QDirIterator is uni-directional (i.e., you cannot iterate directories in reverse order) and does not allow random access
so I cannot simply set a savepoint, then iterate+skip, and finally revert to the savepoint.
Finally, QDirIterator doesn't provide a copy ctor or clone either.

Question:
Is a QDirIterator's order guaranteed? In other words: Is it safe to simulate a copy ctor by creating a new QDirIterator from the original one's path(), then advance it until its filePath() matches the original one's?

Or is there another solution to my problem? Thx for your consideration.


PS: I'm on 5.1. Mind that the QTCLASS link above links to 4.8, though on first sight there are no differences.

anda_skoa
4th December 2013, 16:15
I haven't had a look at the code but my understanding is that it uses the platform's directory traversing API.

So creating a new QDirIterator will call into that API again. If anything has changed the new iterator might have a different iteration result sequence than the first one.
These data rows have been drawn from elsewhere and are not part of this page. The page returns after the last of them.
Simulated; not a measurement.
{"formula": "GaNb4Te8", "space_group": "R3m", "property": "band gap and magnetic moments under pressure", "method": {"name": "r²SCAN+rVV10, from cells of slightly less and more volume with the shape and atoms relaxed, at 0 K", "program": "dft", "known_error": "In our tests of r²SCAN on nine mostly stiff crystals without moments, the gap's dE/d ln V was on average 1.0 eV from the measured one and its dE/dP 7 meV per GPa, though a soft crystal's error per GPa can be many times that, and those tests say nothing of a magnet's slopes."}, "notes": ["The slopes leave out spin–orbit coupling, which can change them.", "The remaining notes are on the crystal's structure and ground state.", "r²SCAN+rVV10 can choose the wrong magnetic order, or give one to a crystal that really has none."], "caution": "The crystal's structure or ground state is in some doubt; see the notes after the results.", "values": {"gap_slope_with_pressure_meV_per_GPa": -33.7, "gap_slope_with_log_volume_eV": 2.08, "least_direct_gap_slope_with_log_volume_eV": 2.06, "log_moment_slope_with_log_volume": 4.28, "hydrostatic_bulk_modulus_GPa": 61.8}, "structure": {"cell": {"a": 7.859, "c": 19.689}, "sites": [["Ga", "3a", 0, 0, 0], ["Nb", "3a", 0, 0, 0.3895], ["Nb", "9b", 0.2044, 0.7956, 0.1975], ["Te", "3a", 0, 0, 0.1337], ["Te", "3a", 0, 0, 0.6357], ["Te", "9b", 0.1804, 0.8196, 0.4482], ["Te", "9b", 0.1795, 0.8205, 0.9491]], "relaxed_in": "r²SCAN+rVV10", "starting_structure": "a calculated one, made by putting other elements into a structure from the Materials Project or the Crystallography Open Database and relaxing it with the learned potential PET-OMat"}, "ground_state": {"method": "r²SCAN+rVV10", "program": "dft", "energy_above_hull_meV_per_atom": 12, "band_gap_eV": 0.26, "band_gap_with_spin_orbit_eV": 0.23, "magnetic_order": "ferromagnetic"}, "notes_on_the_results": {"notes": ["With 1% less and more volume (steps of 0.01 in ln V), and the shape and atoms relaxed, in the same magnetic order, the pressure changes by +0.64 and −0.60 GPa, which is a bulk modulus of 61.8 GPa. Each 1% of volume changes a by 0.34% and c by 0.32%.", "The r²SCAN+rVV10 gap changes by −21 meV when squeezed and by +21 meV when stretched, so dE/d ln V is 2.08 eV and dE/dP is −33.7 meV per GPa.", "The least direct gap changes by −19 meV when squeezed and by +22 meV when stretched, so its dE/d ln V is 2.06 eV and its dE/dP is −33.3 meV per GPa.", "The integral of the spin density's size, which is 0.12 μB per atom, changes by −3.71% when squeezed and by +4.86% when stretched, so d ln m/d ln V is 4.28. The net moment doesn't change.", "The remaining notes are on the crystal's structure and ground state.", "The crystal's relaxation began in space group F-43m with 13 atoms in the primitive cell, and didn't keep that symmetry.", "Calculated moments can open a gap as narrow as this crystal's in one that is really a metal, as r²SCAN's do in TaSe₂, though a real gap may also be wider."]}, "run_times": {"this_property": ["r²SCAN+rVV10 relaxation in a fixed cell, 5 runs (13 atoms, 5×5×5 k-mesh, spin-polarised): from 18 s (1 step) to 57 s (6 steps) on 16 vCPUs (AMD EPYC), summing to 2.9 min.", "r²SCAN+rVV10 single point with band energies, 3 runs (13 atoms, 5×5×5 k-mesh, spin-polarised): from 23 s to 32 s (both of those: bands at 64 k-points) on 16 vCPUs (AMD EPYC), summing to 87 s.", "Together these used 70 vCPU-minutes."]}}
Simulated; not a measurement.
{"formula": "CuAgZn5", "space_group": "P4/mmm", "property": "plasma frequency and Fermi velocity", "method": {"name": "r²SCAN", "program": "The DFT code and BoltzTraP2 26.3.1", "known_error": "In our tests on 28 metals, its plasma frequencies missed the measured ones by 13% in the median and were mostly too high, most of all in the magnets Fe and FeSn, at 1.7 and 2.6 times the measured."}, "notes": ["BoltzTraP2 interpolated the bands from 1170 irreducible k-points. The sums over the Fermi surface are at 300 K, without spin–orbit coupling. The plasma frequency is Drude's, unscreened. All electrons are taken to have one mean free path λ, which isn't calculated. Correlations that make electrons heavier are left out."], "values": {"plasma_frequency_eV": 8.82, "rms_fermi_velocity_1e5_m_per_s": 12.8, "resistivity_times_mean_free_path_1e-16_ohm_m2": 8.31, "lowest_plasma_frequency_eV": 8.36, "highest_plasma_frequency_eV": 9.05, "resistivity_times_mean_free_path_along_best_axis_1e-16_ohm_m2": 7.94, "resistivity_times_mean_free_path_along_worst_axis_1e-16_ohm_m2": 9.17}, "structure": {"cell": {"a": 4.094, "c": 6.263}, "sites": [["Cu", "1a", 0, 0, 0], ["Ag", "1b", 0, 0, 0.5], ["Zn", "1d", 0.5, 0.5, 0.5], ["Zn", "4i", 0, 0.5, 0.213]], "relaxed_in": "r²SCAN", "starting_structure": "a calculated one from the Alexandria database"}, "ground_state": {"method": "r²SCAN", "program": "dft", "energy_above_hull_meV_per_atom": 74, "magnetic_order": "none"}, "notes_on_the_results": {"notes": ["The plasma frequency is 9.05 eV in the ab plane and 8.36 along c, with a root mean square of 8.82. On their own k-mesh, these sums have 0.27 states per eV and atom at the Fermi level.", "The resistivity times λ is 7.94 × 10⁻¹⁶ Ω m² in the ab plane and 9.17 along c, with a harmonic mean of 8.31."]}, "run_times": {"this_property": ["r²SCAN single point with band energies, 2 runs (7 atoms, 392 k-points): 13 s (bands at 75 k-points) and 16 s (bands at 195 k-points) on 4 vCPUs (AMD EPYC).", "r²SCAN single point with band energies, 5 runs (7 atoms, 392 k-points): from 6 s (bands at 320 k-points) to 13 s (bands at 1,170 k-points) on 16 vCPUs (AMD EPYC), summing to 42 s.", "BoltzTraP2, band interpolation and Boltzmann transport, 4 runs (7 atoms, 5 bands): from 11 s (75 irreducible k-points) to 22 s (1,170 irreducible k-points) on 4 vCPUs (AMD EPYC), summing to 63 s.", "Together these used 17 vCPU-minutes."]}}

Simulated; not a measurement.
{"formula": "Cu2ZnSnSe4", "space_group": "I-42m", "property": "the optical frequencies, with the atoms that move in each", "method": {"name": "lattice dynamics at Γ, starting from the crystal as relaxed in r²SCAN0", "program": "our DFT code", "run_in": "r²SCAN0", "as_run": ["Our DFT code calculated the vibrations at Γ by perturbation theory in r²SCAN0, for the relaxed crystal. The force constants come from a coarser k-mesh than usual, on which soft polar vibrations come out too soft."], "in_general": "The harmonic frequencies at the zone centre of the primitive cell are calculated in the ground state's own method and magnetic order, for a metal or an insulator. They leave out the longitudinal shift, anharmonicity and the rest of the zone, so they can't show that a crystal is stable. Against 15 or more crystals' measurements, r²SCAN's and HSE06's highest frequency was typically 2 or 3% off, more if soft. Our DFT code gives the force constants, or VASP the forces on displaced atoms, from which our own scripts take them. The scripts impose the crystal's symmetry and the acoustic sum rule, and find the modes."}, "values": {"lowest_optical_vibration_at_Γ_in_cm⁻¹": 60, "highest_vibration_at_Γ_without_the_longitudinal_shift_in_cm⁻¹": 247}, "structure": {"cell": {"a": 5.672, "c": 11.442}, "sites": [["Cu", "4d", 0, 0.5, 0.25], ["Zn", "2a", 0, 0, 0], ["Sn", "2b", 0, 0, 0.5], ["Se", "8i", 0.2442, 0.2442, 0.1313]], "relaxed_in": "r²SCAN0", "starting_structure": "a calculated one from the Materials Project"}, "notes_on_the_results": {"notes": ["Our DFT code calculated the vibrations at Γ by perturbation theory in r²SCAN0, for the relaxed crystal. The force constants come from a coarser k-mesh than usual, on which soft polar vibrations come out too soft.", "Optical vibrations at Γ in cm⁻¹, each with the element that has the largest share of its kinetic energy: 60 (×2, 36% Cu), 68 (76% Cu), 83 (36% Zn), 89 (×2, 43% Cu), 142 (80% Cu), 151 (×2, 52% Cu), 170 (100% Se), 179 (×2, 53% Se), 184 (100% Se), 197 (×2, 61% Se), 201 (100% Se), 203 (76% Se), 222 (50% Se), 234 (×2, 59% Se), 247 (55% Se).", "Each element's frequency in cm⁻¹, if one of its atoms moved in every primitive cell, all in step, with the other atoms held, as a root mean square over sites and directions: Cu 126, Zn 154, Sn 167 and Se 172. The root mean square of all the frequencies at Γ, with the three acoustic ones as zero, is 159 cm⁻¹."], "on_the_method": {"caveats": ["This is the stannite ordering. Neutron studies find the kesterite ordering, with Cu and Zn partly mixed."]}}, "run_times": {"this_calculation": ["Our DFT code, r²SCAN0 DFPT Γ-point phonons with their ground state (8 atoms, 32 k-points): 8.8 min on 16 vCPUs (AMD EPYC)."]}}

However I don't see why you would need to go back for your use case of filtering using regular expression.
Your iterator will call into the ecapsulated iterator untill your criteria is met and then return this data until it is moved forward, no?

Cheers,
_

zaphod.b
4th December 2013, 17:25
Hi and thx,


I haven't had a look at the code but my understanding is that it uses the platform's directory traversing API.
I had a short glimpse but refrained from getting into the code for complexity.


So creating a new QDirIterator will call into that API again. If anything has changed the new iterator might have a different iteration result sequence than the first one.
If your understanding is correct, then these changes would apply to the "original" iterator as well, wouldn't they? In other words: Unbuffered iterators are always invalidated if the underlying collection changes, aren't they?
Edit:
As long as the order of paths QDirIterator returns is invariant, proceeding to the same filePath() should "sync" the iterators. Of course I'd miss changes up to this path, but the same would be true for the original iterator. Or so I think :confused:


However I don't see why you would need to go back for your use case of filtering using regular expression.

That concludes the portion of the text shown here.